On May 1, 2006 approximately three-fourths of a million unauthorized immigrants across America courageously absented themselves from their jobs to participate in “The Day without Immigrants,” to convince owners of businesses and members of Congress how important immigrants were to the economy. Congress at the time was deliberating legislation to determine whether to legalize or continue to criminalize the millions of undocumented workers then in the country. Most of the immigrants who participated in the demonstrations came from Latin America. They wanted legal rights to stay and work. Although Cubans constituted the second largest Hispanic immigrant group in the country, they were noticeably absent from the demonstrations. Why? The book reveals how successive presidents, as well as Congress, granted Cubans unique entitlements so that they had no reason to join the protests. Even though most Cubans arrived in America without authorization, they enjoyed rights to work and their own path to citizenship, as well as access to special job training programs and scholarships for university studies. In addition, unlike other unauthorized entrants, they were rarely subject to detention and deportation.
The reasons for privileging Cubans changed over the years. President Eisenhower established the precedent, when Fidel Castro assumed power in 1959. In his effort to undermine Castro’s nationalist, populist, and increasingly state-dominated Marxist-Leninist Soviet-allied revolution, Eisenhower encouraged Cuban immigration and helped the mainly light-skinned, educated, and anti-Communist arrivals adapt well to America. Presidents Kennedy and Johnson followed suit. Combined, they admitted hundreds of thousands of Cubans with special entitlements. The three presidents envisioned that their immigration policy served their Cold War concern with delegitimizing global communism, while demonstrating the virtues of capitalism and democracy. Congress, in turn, funded the largest refugee program in US history for Cubans, and passed legislation to enable Cubans who arrived without authorization to become lawful permanent residents and citizens.
The book proceeds to detail how subsequent presidents granted yet more Cubans unique immigration rights and unique resettlement benefits, including after the Cold War’s end. They did so to address problems earlier entitlements generated or left unresolved, and new problems that arose, but also to accommodate to pressure from Cuban immigrant beneficiaries of earlier economic and political entitlements who sought the continued privileging of “their people.” Domestic politics came to replace foreign policy as the driver of privileging Cubans. Presidents found themselves “locked in” to the continued privileging of Cubans, in a “path dependent” manner. They found ending entitlements for Cubans too politically costly.
During his last full week in office President Obama finally retracted Cuban entitlements. He did so against the backdrop of a surge in unauthorized Cuban immigration that undermined US control over its borders and a growing socioeconomic and political divide among Cuban Americans that eroded support for continued Cuban immigrant privileging, when personally committed to a new Cuban foreign policy premised on cross-border bridge-building, not continued Cold War hostility.
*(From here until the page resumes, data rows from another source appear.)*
formula & space group & system & theory & remark & result \\
\hline
Tb3InN & Pm-3m & (110) surface, ending in half a plane of Tb over TbInN & r²SCAN & - & work function φ 2.64 eV \\
Cd1 Mg2 Se4 Zn1 & I4̄2m, tetragonal & missing cadmium atom, in the growth that favours it most & r2SCAN+rVV10 with HSE06 band edges & - & defect formation energy ΔHD,q (q = +2, EF = EV) 1.29 eV; defect formation energy ΔHD,q (q = 0, EF = EV) 2.83 eV; defect formation energy ΔHD,q (q = -1, EF = EV) 3.11 eV; defect formation energy ΔHD,q (q = -2, EF = EV) 4.74 eV \\
As1 P1 Sn1 Zn1 & I2₁2₁2₁, orthorhombic & manganese on the tin site & r2SCAN with HSE06 band edges & further charges may be stable & unpaired-spin count for q = 0 3; unpaired-spin count for q = -1 4; unpaired-spin count for q = -2 5 \\
Mg3P2 & Ia-3 & interstitial H & HSE & - & (+/-) transition level above the valence band 1.44 eV; (+/-) transition level below the conduction band 0.80 eV \\
Al2 In1 Sb3 & Cc, monoclinic & antimony-on-aluminum antisite, site 4a at 0.0 0.42 1.0 & r2SCAN+rVV10 with HSE06 band edges & - & (-/2-) double acceptor level above the valence band 1.57 eV; (-/2-) double acceptor level below the conduction band 0.04 eV \\
(011̄2) C3 Mn1 N3 Na1 surface & R3̄, rhombohedral & outermost layer N, subsurface NaC & r²SCAN & - & theoretical band gap at the surface 0.00 eV \\
(111) Cr3 N1 Nb3 surface & Fd3̄m, cubic & outermost layer 3 Nb, subsurface CrN₃ & r²SCAN & - & work function φ 3.83 eV \\
(001) Ca4 In2 N1 surface & I4₁/amd, tetragonal & outermost layer Ca₂N, subsurface Ca & r²SCAN & - & work function φ 2.47 eV \\
polar orthorhombic hafnia & Pca2₁, orthorhombic & tungsten on the hafnium site & r²SCAN & some electrons of W_Hf(-4) may be the host's own & (3-/4-) transition level above the valence band 4.59 eV \\
(010) Al1 S5 Sr2 Y1 surface & Cmc2₁, orthorhombic & outermost layer S, subsurface S, from the bulk band edges & HSE & - & ionization potential 7.33 eV \\
Li₂CaGeO₄ (lithium calcium germanate) & I4̄2m, tetragonal & missing oxygen atom & HSE & further charges may be stable & (2+/+) double donor level above the valence band 2.33 eV; (2+/+) double donor level below the conduction band 3.84 eV; (+/0) donor level above the valence band 2.51 eV; (+/0) donor level below the conduction band 3.66 eV \\
modified spinel magnesium orthosilicate & - & lithium on the magnesium site, site 4a at 0 0 0 & r2SCAN with HSE06 band edges & further charges may be stable & zero-phonon transition energy for electron capture by the q = 0 defect 5.29 eV; dFC (electron capture, initial charge state 0) 1.32 eV; ⟨ħω⟩ (e⁻ capture, initial q = 0) 82 meV; Huang–Rhys factor S (lower bound, electron capture, q = 0) 16.2; classical CC-diagram barrier to nonradiative electron trapping by a defect of charge 0 2.97 eV; PL peak position for radiative electron capture by the 0 charge state 3.97 eV \\
NbP₀.₇₆₇As₀.₂₃₃ & I4₁md, tetragonal & random solid solution & r²SCAN & - & mixing energy 6.9 meV per atom; interaction parameter Ω 0.077 eV per shared site; ρ 6.82 g/cm^3; (V − V_Vegard)/V_Vegard 0.0 % \\
B6 Hf1 O18 Sr7 & R3̄, rhombohedral & lanthanum on the strontium site, site 3a at 0 0 0 & r2SCAN with HSE06 band edges & further charges may be stable & unpaired-spin count for q = +1 0.00; unpaired-spin count for q = 0 1 \\
(210) Al3 In1 Sb4 surface & P4̄3m, cubic & outermost layer Sb, subsurface InAl, from the bulk band edges & r2SCAN+rVV10 & - & CBM depth below vacuum 3.42 eV \\
CoNi5 & P4/mmm & (100) surface, ending in 2 Ni (out of 3 Ni) over CoNi2 & r²SCAN & - & work function φ 4.42 eV \\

{"formula": "triclinic WO2F2", "sg": "P-1", "xc": "r2SCAN+rVV10", "calculated VBM–CBM gap [eV]": 2.6}
{"formula": "NaMg2AlTe4", "sg": "I-42m", "xc": "HSE06", "calculated smallest valence-to-conduction band separation at the same k-point [eV]": 3.11, "calculated electronic band gap Eg with SOC included [eV]": 2.88}
{"formula": "monoclinic CsRb(SH)(SeH)", "sg": "P2_1", "xc": "derived from HSE06, and from the study of self-trapping (r2SCAN+rVV10, with the carrier's self-interaction removed), with any spin-orbit correction", "calculated separation of the self-trapped hole level from the CBM (any SOC correction included in the gap) [eV]": 1.72}
{"formula": "tetragonal Ti4NiCd4", "sg": "I4/mmm", "xc": "r2SCAN", "modulus of rigidity [GPa]": 40, "elastic modulus (E) [GPa]": 106}
{"formula": "tetragonal SmRh2Ge2 (001) surface", "sg": "I4/mmm", "case": "alternative slab cut", "xc": "r2SCAN", "work function [eV]": 2.5}
{"formula": "Ba2CdSnO5", "sg": "Ima2", "xc": "r2SCAN", "modulus of rigidity [GPa]": 46, "elastic modulus (E) [GPa]": 118}
{"formula": "monoclinic Ag2HgGeS4", "sg": "Pc", "experiment": "Ag2HgGeS4 (orthorhombic): density 5.629 g/cm³ (calculated from X-ray cell)", "xc": "HSE06", "calculated smallest valence-to-conduction band separation at the same k-point [eV]": 1.58, "calculated electronic band gap Eg with SOC included [eV]": 1.57, "theoretical density [g/cm³]": 5.47, "E_hull (compound itself excluded from the hull) [meV/atom]": -15}
{"formula": "monoclinic LaPO4", "sg": "P2_1/c", "experiment": "volume 12.79 Å³/atom (diffraction)", "xc": "r2SCAN", "cell volume per atom [Å3/atom]": 13}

Obama took advantage of the new domestic political and foreign policy juncture to make immigration policy more equitable: but by retracting entitlements for Cubans, not by extending rights Cubans enjoyed to other immigrants.
Donald Trump, one of America’s presidents most hostile to immigrants, further shuttered Cubans’ path of privilege, which had the effect of making Cuban immigration more costly, risky, and illegal, without the promise of entitlements of old. He outsourced and offshored immigration control in general, including of Cubans, to Mexico and other Central American governments, which subjected aspiring Cuban immigrants to gang violence, as well as to detention and deportation. Nonetheless, past privileging lingered on, for determined Cubans who managed to evade the new US imposed entry barriers, typically with the help of human smugglers who charged $10-15,000 dollars for overseeing a trek, under harrowing conditions, through Central America to the US-Mexican border. The Cubans who successfully circumvented the barriers continued to be able to take advantage of legislated entitlements Congress left intact. After one year they thus could have their unauthorized immigration status adjusted to that of lawful permanent resident. No other unauthorized immigrants could do the same.
The book details how, for over half a century, ordinary Cubans and Cuban immigrants, and not merely the US and Cuban governments, shaped the Cuban immigrant experience, including in ways that backfired on Presidents and shaped electoral outcomes. Despite accounting for less than 1 percent of the US population, Cuban immigrants exercised outsized political influence.
I wrote the book to make known the range of unique entitlements Cuban immigrants have enjoyed, and the “path dependent” basis of their continued privileging. The book offers the most comprehensive analysis of US Cuban immigration policy and Cuban immigration since the Castro-led revolution. I wrote the book also to address how immigration policy might be reformed so that the US benefits from immigrants at the same time that immigrants receive more just and equitable treatment. In comparing Cuban with other Caribbean immigrant experiences, with Haitians’ above all, I highlight how differently the US has treated immigrants depending on their country of origin and their race, and how differently immigrants have experienced America as a result.
The book builds on my expertise. I have studied Cuba and Cuban immigrants for decades, in historical and transnational context. The book highlights the need for immigration reform if America is to live up to its egalitarian founding principles. Immigrants should be treated equally and equitably, and not deepen inequality in America.